When Someone Speaks Truth & You Aren't Ready to Hear It



I remember the moment clearly. I was folding laundry and my friend came up to me in the laundry room and said, “How are you, Juna?”


“Confused,” I said. “I don’t know what to do. Is my marriage over? Should I stay in it and not give up so quickly? Should I leave? I’m so confused.”


My friend took a deep breath and looked at me knowingly.

She said, “You know it’s over, right?”


I froze. Her words felt like a punch in the gut.


I nodded “yes” just to silence her.

She was speaking the truth I wasn’t ready to hear. I knew it, but I didn’t want to know it.


A year later, when I finally felt ready to end our marriage, her words came back to me—words that originally stung, now felt like a warm hug of validation and support.


She had been right, but I also had been “right”—I wasn’t truly ready to absorb the truth of her words. I needed to give my marriage another shot, I needed TIME to digest everything that happened, and I needed SPACE to make this big decision with all parts of myself online and in support.


I’m grateful we waited a year to end our marriage (my ex is now one of my best friends). And I am grateful my friend shared her words with me. Both were important.


Truth is powerful AND timing is everything.


I trust that if something is true, it will never fully go away. It will speak to us in our dreams, nudge us through our intuition, express through our bodies, and lovingly haunt us until we are ready to face it and take action.


Humans have a funny relationship with truth.

==============================

What is expected
In the essay on hearing a truth you aren't ready for, what was the narrator doing when the friend asked, “How are you, Juna?”

Records shown
==============================

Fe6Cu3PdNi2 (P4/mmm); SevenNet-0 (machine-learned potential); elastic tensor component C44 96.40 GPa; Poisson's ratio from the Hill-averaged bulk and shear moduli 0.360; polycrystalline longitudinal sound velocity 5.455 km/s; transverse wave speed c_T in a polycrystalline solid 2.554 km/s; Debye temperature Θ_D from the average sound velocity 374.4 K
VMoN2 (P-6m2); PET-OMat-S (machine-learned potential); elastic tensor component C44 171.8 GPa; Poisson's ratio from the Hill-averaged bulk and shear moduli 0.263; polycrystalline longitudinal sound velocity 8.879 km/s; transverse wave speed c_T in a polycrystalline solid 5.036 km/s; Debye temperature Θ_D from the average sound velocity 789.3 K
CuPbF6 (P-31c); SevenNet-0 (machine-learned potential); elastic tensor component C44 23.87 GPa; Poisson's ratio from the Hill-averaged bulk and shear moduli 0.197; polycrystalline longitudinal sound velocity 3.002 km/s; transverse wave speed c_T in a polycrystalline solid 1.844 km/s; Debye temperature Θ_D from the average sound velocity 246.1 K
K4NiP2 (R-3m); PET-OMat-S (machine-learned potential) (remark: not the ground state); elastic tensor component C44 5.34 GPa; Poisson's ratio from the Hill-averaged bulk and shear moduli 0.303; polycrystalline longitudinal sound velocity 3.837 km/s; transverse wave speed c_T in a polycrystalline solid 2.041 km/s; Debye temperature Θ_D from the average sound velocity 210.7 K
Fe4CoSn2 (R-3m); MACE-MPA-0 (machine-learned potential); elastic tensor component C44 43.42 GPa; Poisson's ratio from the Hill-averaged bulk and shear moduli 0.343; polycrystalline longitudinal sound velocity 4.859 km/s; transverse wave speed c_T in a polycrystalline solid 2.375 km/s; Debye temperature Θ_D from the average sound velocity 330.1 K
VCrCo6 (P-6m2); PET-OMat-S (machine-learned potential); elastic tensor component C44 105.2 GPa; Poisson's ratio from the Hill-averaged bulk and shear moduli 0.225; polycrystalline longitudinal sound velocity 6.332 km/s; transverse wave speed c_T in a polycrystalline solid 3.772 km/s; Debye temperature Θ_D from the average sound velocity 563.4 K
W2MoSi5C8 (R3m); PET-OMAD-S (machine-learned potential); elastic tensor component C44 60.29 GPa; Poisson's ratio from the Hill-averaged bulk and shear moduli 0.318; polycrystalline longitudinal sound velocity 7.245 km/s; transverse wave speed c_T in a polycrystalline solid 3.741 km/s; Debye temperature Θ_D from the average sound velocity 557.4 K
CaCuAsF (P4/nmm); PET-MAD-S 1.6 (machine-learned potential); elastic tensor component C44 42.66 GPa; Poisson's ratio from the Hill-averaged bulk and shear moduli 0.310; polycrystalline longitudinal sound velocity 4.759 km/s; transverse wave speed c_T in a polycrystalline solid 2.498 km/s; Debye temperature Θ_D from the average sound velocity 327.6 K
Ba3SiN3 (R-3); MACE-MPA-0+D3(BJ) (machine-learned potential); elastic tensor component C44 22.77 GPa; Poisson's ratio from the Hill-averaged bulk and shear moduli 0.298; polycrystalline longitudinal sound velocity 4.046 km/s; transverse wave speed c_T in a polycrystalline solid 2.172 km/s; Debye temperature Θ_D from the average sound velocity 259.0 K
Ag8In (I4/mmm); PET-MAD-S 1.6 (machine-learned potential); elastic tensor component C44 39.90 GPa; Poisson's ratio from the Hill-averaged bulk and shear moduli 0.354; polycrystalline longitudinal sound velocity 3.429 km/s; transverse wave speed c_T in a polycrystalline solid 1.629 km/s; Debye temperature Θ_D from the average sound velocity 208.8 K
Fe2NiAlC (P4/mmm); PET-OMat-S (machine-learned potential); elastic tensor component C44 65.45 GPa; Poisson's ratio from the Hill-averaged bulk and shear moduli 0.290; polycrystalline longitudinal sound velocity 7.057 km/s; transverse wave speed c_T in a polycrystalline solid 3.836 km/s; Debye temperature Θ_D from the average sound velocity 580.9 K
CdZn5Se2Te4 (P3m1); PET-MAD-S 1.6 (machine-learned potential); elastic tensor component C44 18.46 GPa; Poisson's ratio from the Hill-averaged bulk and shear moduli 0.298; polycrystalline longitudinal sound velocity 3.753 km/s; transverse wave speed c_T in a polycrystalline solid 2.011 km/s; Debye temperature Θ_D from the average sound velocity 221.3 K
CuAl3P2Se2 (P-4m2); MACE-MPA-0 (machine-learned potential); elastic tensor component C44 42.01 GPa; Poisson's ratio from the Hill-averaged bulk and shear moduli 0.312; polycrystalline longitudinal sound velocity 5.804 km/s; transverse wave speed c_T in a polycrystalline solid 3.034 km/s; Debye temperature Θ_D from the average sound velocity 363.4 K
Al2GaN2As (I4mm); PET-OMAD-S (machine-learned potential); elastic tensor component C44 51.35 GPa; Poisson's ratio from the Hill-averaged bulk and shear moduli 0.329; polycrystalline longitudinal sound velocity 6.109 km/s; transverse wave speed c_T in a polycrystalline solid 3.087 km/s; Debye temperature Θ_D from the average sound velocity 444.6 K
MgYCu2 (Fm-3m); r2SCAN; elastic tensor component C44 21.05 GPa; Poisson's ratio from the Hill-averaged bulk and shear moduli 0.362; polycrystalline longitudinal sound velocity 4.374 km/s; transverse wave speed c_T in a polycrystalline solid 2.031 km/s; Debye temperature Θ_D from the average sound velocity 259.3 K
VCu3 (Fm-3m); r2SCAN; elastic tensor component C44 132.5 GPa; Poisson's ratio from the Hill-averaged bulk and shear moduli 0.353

==============================

Completed exercise
Folding laundry.